LeBron James finished with 21 points, six assists and six rebounds for the Heat, who failed in a bid to match the franchise's longest home win streak, set in the 2004-05 season. Miami committed 11 turnovers in the first quarter - its most in any period since Feb. 14, 2006 - and never recovered.
"When we turn the ball over, we're not that good," James said. "We understand that. We know that. We don't care when we have attack turnovers, guys getting into the lane and trying to make plays for others and make a turnover. We had a few careless ones. We had easy layups, a few crosscourt passes. Just careless."
Wade scored 20 points, Chris Bosh added 19 and Terrel Harris scored 10 for Miami, which last lost at home on Jan. 22 to Milwaukee.
Miami (39-15) fell three games behind Chicago (43-13) in the race for the No. 1 seed in the Eastern Conference. The Heat have 12 games left, the Bulls have 10, and the teams go head-to-head twice more before the postseason begins.
"They just beat us," Heat coach Erik Spoelstra said. "Really, the tale was that first quarter. ... The lack of concentration and focus in that first quarter, we couldn't make up for that."
The Heat struggled shooting the ball again, finishing at 40 percent.
It was the second time in two weeks that Memphis got seven players into double figures. Another good sign for the Grizzlies: Arenas had been 3 for 13 from 3-point range in his first six games with Memphis, but was 4 for 5 on Friday.
Memphis came into the night only two games out of fourth in the Western Conference, and coach Lionel Hollins talked beforehand about the importance of getting sharper heading into the postseason.
His team must have listened, because it came out flying.
"The first time I looked up at the scoreboard we were up 15 points," Hollins said. "We were playing well and we had a lot of people do a lot of good things."
The Grizzlies led 25-12 after the first quarter behind nine points from Gay. By halftime, the lead was 48-32, the second-lowest scoring first half for the Heat since the first game of the Big Three era, the opener at Boston last season.
"They did a great job," said Wade, who noted he feared even during the pregame layup line that energy was going to be lacking. "We beat ourselves as well. ... Just one of those nights."
Just about every number imaginable for the Heat in the early going was bad.
Wade missed two dunks in the first half, shooting 1 for 7. Midway through the second quarter, Bosh was shooting 4 for 5 and Harris 2 for 2 off the bench - while everyone else in a Miami uniform was shooting 1 for 17 at that point.
There were chances in the third for Miami to get the lead into single digits, all of them thwarted.

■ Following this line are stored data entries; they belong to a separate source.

{"formula": "Si(100)-(2×1), with one F on each dimer atom", "case": "etch step (*Si)2(*SiF)SiF + F2(g) → (*Si)2SiF2 + *SiF2 (F2 breaking the Si-Si dimer bond; biaxially strained by -2%), 1.14 nm² cell", "xc": "r2SCAN+rVV10", "remark": "its k-points omit Γ, so the gap may be too wide", "highest occupied level of the slab (before the step, relative to vacuum) [eV]": -6.61, "lowest unoccupied level of the slab (before the step, relative to vacuum) [eV]": -5.20, "highest occupied level of the slab (after the step, with any gaseous product gone, relative to vacuum) [eV]": -6.62, "lowest unoccupied level of the slab (after the step, with any gaseous product gone, relative to vacuum) [eV]": -5.26}
{"formula": "amorphous SiO2 with 4.1 OH per nm²", "case": "full inhibitor layer of imidazole (bound by imidazole → imidazole*), 1.45 nm² cell, 4.8 molecules per nm²", "xc": "r2SCAN+rVV10", "remark": "one patch of a glass that a learned potential made; the slab has a lower form; this layer may not form", "highest occupied level of the slab (relative to vacuum) [eV]": -5.79, "lowest unoccupied level of the slab (relative to vacuum) [eV]": -1.18}
{"formula": "amorphous Si₃N₄, surface groups: 4.3 NH₂/nm² + 4.3 NH/nm²", "case": "inhibitor layer of hexanethiol (bound by HexSH → C6H13S* + H*, opening a bond of the surface), A = 1.16 nm², θ = 0.9 molecules nm⁻²", "xc": "r2SCAN+rVV10", "remark": "one patch of a glass that a learned potential made; sensitive to the site; the slab has a lower form; this layer may not form", "highest occupied level of the slab (relative to vacuum) [eV]": -4.50, "lowest unoccupied level of the slab (relative to vacuum) [eV]": -0.70}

DFT results

With r2SCAN, we obtain for monoclinic Ca2YAgSe4 in P2/m an electron effective mass of 0.46 electron masses.
Calculations on monoclinic Cd2Ge2P3As in C2 with M11-L yield an electron effective mass of 0.08 electron masses.
Calculations on orthorhombic CsYLuBr7 in Amm2 with HSE06 yield an electron effective mass of 0.86 electron masses.
Calculations on AlInGa2O6 in P31 with r2SCAN yield an electron effective mass of 0.36 electron masses.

Computed values

We ran Boltzmann equation in PET-MAD, on a structure that the potential relaxed and DFT didn't on CuAl<sub>2</sub>PN<sub>4</sub> (space group I-42m) (temperature: 300) and found that its directionally averaged lattice contribution to the thermal conductivity at 300 K (MLFF + BTE) is 30.73 W/m-K, its phonon thermal conductivity in the direction of highest conductivity at 300 K from Boltzmann transport calculations with an ML potential is 37.91 W/m-K, its lattice thermal conductivity along the least conductive direction at 300 K (BTE, machine-learned potential) is 27.14 W/m-K, its max/min LTC anisotropy at 300 K (MLIP-BTE) is 1.40, its mean phonon thermal conductivity κ<sub>ph</sub> at 300 K for isotopically pure material (Boltzmann transport, machine-learned force field) is 31.09 W/m-K and its mode-averaged relative phonon linewidth ⟨Γ/ω⟩ (MLFF + BTE, 300 K) is 0.69 %.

DFT results

When Cu₂NiPtSc₂Sn₂ (P4̄m2) is calculated with LDA (remark: doubtful: it includes the strain energy of another functional's geometry), the mixing enthalpy with respect to F4̄3m ScPtCuSn and F4̄3m ScNiCuSn is 2.599 meV/atom.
Computed values

At the r2SCAN+D3(BJ) level, monoclinic In3GaTeSe3 in Pm, No. 6 (Pm order with 33% unlike pairs) (remark: doubtful: it includes the strain energy of another functional's geometry) shows an energy relative to the Pm order with 39% unlike pairs of -1.536 meV/atom.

DFT results

According to HSE06 on r2SCAN geometries, a Zn atom (bonded to 4 O; 3.70 Å from the defect) at an O vacancy holding two H (charge +2; as one H on metal and a hydroxyl; the missing O was bonded to 2 In and 1 Zn; nearest metals Zn at 1.9 Å, In at 2.0 Å, In at 2.3 Å, In at 3.2 Å and In at 3.4 Å) in a-In-Zn-O (cation ratio In:Zn = 1:1) (remark: such values missed their lab check; a learned potential made the glass) has a quadrupole coupling C_Q of ⁶⁷Zn of 31.3 MHz. According to transition-state theory on RPBE//r2SCAN+rVV10, the reaction AlCl3(g) → AlCl2* + Cl* (dissociative adsorption) at two neighbouring atoms of a step's edge (bare C and bare C) on stepped (0001) surface of 4H-SiC (bilayer step height), all other surface sites capped by H (2.62 nm² supercell) (remark: r2SCAN+rVV10 missed its lab check on barriers; a higher saddle may lie on the way; a spin crossing wasn't calculated; the saddle covers only a later part of the step) has a log10 of the rate of crossing the barrier in s⁻¹ (from the gas at 1 Torr, per free site, 1600 °C) of 1.3, a log10 of the rate constant of crossing the barrier in s⁻¹ (from the start of the path, 1100 °C) of 11.6, a log10 of the rate constant of crossing the barrier in s⁻¹ (from the start of the path, 1350 °C) of 11.7 and a log10 of the rate constant of crossing the barrier in s⁻¹ (from the start of the path, 1600 °C) of 11.8.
B3 ZnO, +2.4% uniaxial strain along [001]
functional: GW (G0W0@r2SCAN)
calculated band gap: 2.27 eV
observed: unstrained ZnO (zinc blende, F-43m): band gap 3.27 eV

Ga$_{3}$AlN$_{4}$ (R$\bar{3}$m), on the lattice of Sc3AlN4
functional: DFT-PBEsol
calculated band gap: 0.40 eV
observed: Al0.25Ga0.75N (alloy, amorphous): optical gap 4.1 eV (film, from transmission cutoff near 300 nm, UV-visible transmission)

SrTe$_{2}$ (I4/mcm), on the lattice of CaTe2
functional: DFT-PBEsol
remark: doubtful: the gap is so narrow that the bands may be crossed or inverted
calculated band gap: 0.04 eV

Ge$_{4}$Si$_{3}$C (Pm)
functional: HSE12
calculated band gap: 0.00 eV

MgCdZn2Te4 (Cm)
functional: DFT-HSE06
calculated band gap: 2.13 eV

SrIn2O4 (Pnma), -1.2% uniaxial strain along [001]
functional: DD-r2SCANH
calculated band gap: 4.51 eV
observed: unstrained SrIn2O4 (orthorhombic, Pnma): band gap 3.67 eV (powder, diffuse reflectance)

Nb$_{2}$C (Pnnm)
functional: DFT-r2SCAN
calculated band gap: 0.00 eV
observed: NbC0.5 (alloy, orthorhombic): band gap 0 eV (a metal, no gap)

Cu$_{3}$Ir$_{4}$Ga$_{2}$ (P$\bar{3}$m1)
functional: DFT-HSE06
calculated band gap: 0.00 eV

Ta2O5 (Pmmn), +1% uniaxial strain along [001]
functional: DSH
calculated band gap: 5.10 eV
observed: unstrained Ta2O5 (phase not stated): band gap 4.0 eV (approximate)

WO$_{2}$ (Fm$\bar{3}$m), at 15 GPa
functional: DFT (LDA)
calculated band gap: 0.00 eV

MoCu$_{3}$ (Pmmn)
functional: DFT-HSE06
calculated band gap: 0.00 eV

Au$_{2}$Al (P$\bar{6}$2m)
functional: HISS
calculated band gap: 0.00 eV
observed: Au2Al (phase not stated): band gap 0 eV (metallic, no gap)

TiAl3-type Pd3In (I4/mmm)
functional: PBEsol+DMFT
calculated band gap: 0.00 eV

MgHgS$_{2}$ (P3m1), +1.5% uniaxial strain along [1-100]
functional: r2SCAN+D3(BJ)
calculated band gap: 0.93 eV

MgO (P3m1), +3.6% shear strain between [1-100] and [11-20]
functional: PBEsol+D3
calculated band gap: 3.49 eV
observed: unstrained MgO (Fm-3m): band gap 8.0 eV (probably optical gap)

GaAl$_{3}$BAs$_{5}$ (R3m), on the lattice of InAl3BAs5
functional: DFT-PBEsol
remark: doubtful: the gap is so narrow that the bands may be crossed or inverted
calculated band gap: 0.14 eV

MgZnS$_{2}$ (P3m1), +1.2% biaxial strain in the (0001) plane
functional: DFT-HSE06
calculated band gap: 3.59 eV

Cd$_{6}$S$_{3}$Se$_{2}$Te (C2/m)
functional: DFT-HSE06
calculated band gap: 0.00 eV

Ca$_{5}$B$_{3}$O$_{9}$F (Cm), at 8 GPa
functional: DFT-HSE06
calculated band gap: 6.42 eV

Sc$_{3}$CoAl$_{3}$Ge$_{2}$ (P$\bar{6}$2m), +1.5% biaxial strain in the (10-10) plane
functional: SCAN+rVV10
calculated band gap: 0.00 eV

ScRuCo$_{2}$C (P4/mmm), -2% biaxial strain in the (001) plane
functional: optB88-vdW
calculated band gap: 0.00 eV

LiAgCl2 (P-4m2)
functional: DFT-HSE06
calculated band gap: 3.95 eV

HgZn$_{2}$CdSSe$_{3}$ (Cm), +0.75% biaxial strain in the (001) plane
functional: r2SCANh
calculated band gap: 1.32 eV

HgS (Pmmn)
functional: DFT-HSE06
calculated band gap: 0.68 eV
observed: HgS (phase not stated): band gap 2.0 eV (pigment vermilion)

Cs$_{2}$AcLaS$_{4}$ (P2/m)
functional: DFT-HSE06
calculated band gap: 3.46 eV

LaAlSe$_{2}$ (P2$_{1}$/m)
functional: DFT-HSE06
calculated band gap: 1.24 eV

MgCdSe$_{2}$ (I$\bar{4}$2d)
functional: r2SCAN50
calculated band gap: 4.90 eV

Ge2SSeTe2 (Pm)
functional: DFT-HSE06
remark: doubtful
calculated band gap: 0.47 eV

Zn$_{2}$SnSiN$_{4}$ (I$\bar{4}$), -1% biaxial strain in the (001) plane
functional: DFT-PBEsol
calculated band gap: 1.48 eV

Ru$_{2}$Al$_{3}$ (I4/mmm), +2% uniaxial strain along [100]
functional: DFT-HSE06
calculated band gap: 0.00 eV

SrAg$_{2}$Se$_{2}$ (P$\bar{3}$m1)
functional: DFT (LDA)
calculated band gap: 0.29 eV

In$_{2}$AgZn (P4mm)
functional: DFT-HSE06
calculated band gap: 0.00 eV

Calculated properties

Task: estimate the DFT (PBEsol) result for F4 Pb1 Sr1 (P4/mmm) (on the lattice of SrCaF4).
Answer: frequency of the lowest Γ-point optical mode (negative values denote imaginary frequencies) 95.67 cm-1

Q: What does MACE-MPA-0 (machine-learned potential) give for NaLaHf2O6 (I-42m)?
A: The frequency of the lowest Γ-point optical mode (negative values denote imaginary frequencies) is -125.2 cm-1.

First-principles data

Within HSE06, Na3Ba3AsSb2 (space group P-62m) is found to have a theoretical band gap of 1.26 eV.

Within r2SCAN+D3(BJ), a P_S center (next to 3 W) in S6 Se2 V1 W3 (space group No. 44) (1 in 12) is found to have a substitution energy of 2.04 eV.

a Cd3 Se2 Te1(100) slab (space group No. 44) (13.2 Å film) was studied in bond-order (force field), where its surface energy equals 0.67 J/m2.

Within r²SCAN, Br2 Cl4 Tl2 Zr1 (space group No. 12) is found to have a hole mass (harmonic mean over directions) of 1.572 m_e.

compound & case & functional & remark & ΔBE(Zr 3d5/2) vs. the substrate peak [eV] \\
\hline
clean monoclinic ZrO$_2$($\bar{1}$11) slab & surface Zr atom (bonded to 6 O, and to N of the adsorbate; 1.0 Å below the adsorbate-free surface's top heavy atom; one of 3 alike) beside the adsorbed product of the step Hf(NEtMe)4 → Hf(NEtMe)3* + NEtMe*, adsorbed at an areal density of 0.75/nm² & HSE06 ΔSCF on r2SCAN+rVV10 geometries & its lab check passed, but had no case like this; the product may have lower forms; less sure for a transition metal in a compound & -0.07 \\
Within DFT-HSE06, beta-Al2TiO5 (+1.2% (001) biaxial strain) is found to have a calculated band-gap energy of 4.6 eV.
First-principles data

hexagonal ScIrSi (P-62m) was studied in DFT-r2SCAN, where its average QTAIM atomic volume of Sc equals 10.0 Å³, its average QTAIM atomic volume of Ir equals 21.9 Å³ and its average QTAIM atomic volume of Si equals 15.0 Å³.
orthorhombic Ba4AlGe3 (Pmm2) was studied in DFT-r2SCAN, where its bulk resistivity times mean free path along the axis where the product is largest equals 481 ×10⁻¹⁶ Ω m² and its spin polarization P of the electric current equals 1 %.
Within DFT-r2SCAN, monoclinic ZnVO3F (P2_1/m) is found to have a single-crystal elastic constant C44 of 49.8 GPa, a single-crystal elastic constant C55 of 47.4 GPa, a single-crystal elastic constant C66 of 26.8 GPa, a single-crystal elastic constant C15 of -1.1 GPa, a single-crystal elastic constant C25 of -4.2 GPa and a single-crystal elastic constant C35 of -40.5 GPa.
orthorhombic Ti2TaGe6 (C222) was studied in DFT-r2SCAN, where its average QTAIM atomic volume of Ti equals 10.5 Å³, its average QTAIM atomic volume of Ta equals 15.2 Å³ and its average QTAIM atomic volume of Ge equals 17.7 Å³.
orthorhombic Zr2Pt3Ga5 (Cmc2_1) was studied in DFT-r2SCAN, where its density of states at the Fermi energy equals 0.38 per eV per atom.
monoclinic Bi2CoO5 (C2/c) was studied in r2SCAN+U, where its minimum Co–O interatomic distance equals 1.81 Å and its minimum Bi–O interatomic distance equals 2.17 Å.
Within DFT-HSE06, trigonal CuNiAlF6 (P-31c) is found to have a calculated Eg (direct) of 3.05 eV.
Within r2SCAN+rVV10, orthorhombic BaAg2AsTe4 (I222) is found to have a minimum As–Te interatomic distance of 2.69 Å, a minimum Ag–Te interatomic distance of 2.73 Å and a minimum Ba–Te interatomic distance of 3.57 Å.
triclinic KTcCl5 (P-1) was studied in r2SCAN+rVV10, where its 3p-projected electron count per K site in the occupied bands equals 6.0, its centroid of the occupied K 3p PDOS (E_VBM = 0) equals -12.17 eV, its 4d-projected electron count per Tc site in the occupied bands equals 5.1, its centroid of the occupied Tc 4d PDOS (E_VBM = 0) equals -3.07 eV, its 3p-projected electron count per Cl site in the occupied bands equals 5.4 and its centroid of the occupied Cl 3p PDOS (E_VBM = 0) equals -2.43 eV.
Within DFT-r2SCAN, tetragonal Nb5AlP2 (I4/mcm) is found to have a reflectance at 450 nm of 49 %, a reflectance at 550 nm of 54 %, a reflectance at 633 nm of 57 % and a reflectance at 650 nm of 57 %.
Within DFT-r2SCAN, tetragonal W2CuAl5 (P4/mmm) is found to have an interband ε2 at 0.5 eV of 2.5, an interband ε2 at 0.75 eV of 4.7, an interband ε2 at 1 eV of 11, an interband ε2 at 1.25 eV of 11, an interband ε2 at 1.5 eV of 13 and an interband ε2 at 2 eV of 19.
monoclinic Co(SO4)2 (C2/m) was studied in r2SCAN+U+rVV10, where its MFA critical temperature Tc equals 32 K, its Weiss temperature θW equals -32 K, its magnon energy bandwidth equals 17 meV, its maximum spin-wave velocity equals 11 km s⁻¹ and its lowest magnon velocity equals 1.2 km s⁻¹.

monoclinic germania (No. 14); r²SCAN; minimum distance from Ge to any other atom: 1.741 Å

monoclinic HfO<sub>2</sub>, Hf-site Li, charge -1, atom: Hf with 6 O at 2.04 to 2.20 Å, 3.7 Å from the defect
functional: PBEsol ΔSCF on r2SCAN geometries
remark: such values missed their lab check, which had only other elements; the frozen core may make Hf's shifts 10 to 20% too large
Hf 4f binding energy shift with respect to the pristine bulk: -0.07 eV

monoclinic HfO2(010) between TiN(001) electrodes with 7.5 more O per nm², Hf atom (bonded to 7 O at 2.04 to 2.38 Å; 2.1 Å from the defect's centre; 3.2 Å into the monoclinic HfO2(010) from the electrode's outer plane) at an O vacancy (2.1 Å into the monoclinic HfO2(010) from the electrode's outer plane) in a stack
functional: r2SCAN ΔSCF
remark: atoms' shifts narrowly missed their lab check; one small model of the interface; includes a wider rearrangement of the stack; the shift's zero is unsure by a few tenths of an eV; the frozen core made Hf's shifts 21% too large in test molecules
Hf 4f binding energy minus its mean over atoms 3 to 5.5 Å from the metal in monoclinic HfO<sub>2</sub>(010) without the defect: 0.39 eV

The first one came when Conley stole the ball from Mario Chalmers, a sequence capped by Quincy Pondexter getting a dunk. And then about 3 minutes later, Miami endured maybe its most frustrating possession of the night.
James spun and tried a left-handed layup with 4:25 left in the third, the ball rimming out but Miami's possession extended when Joel Anthony was fouled going for the rebound. James then attacked the lane for a jumper that missed, with the Heat getting that rebound as well and Harris finding James underneath the rim.
His layup - his third shot of the possession - came up short, a microcosm of Miami's night.
"I just absolutely missed it," James said. "It was a (tale) of what type of game we were playing."
Arenas' fourth 3-pointer of the night came with 9:40 left, giving the Grizzlies an 81-64 lead. Mayo stretched the lead to 86-66 with another 3-pointer midway through the fourth, and the Grizzlies soon finished it off.
"We knew they were going to make a run but we withstood it," Randolph said. "We kept playing and got stops."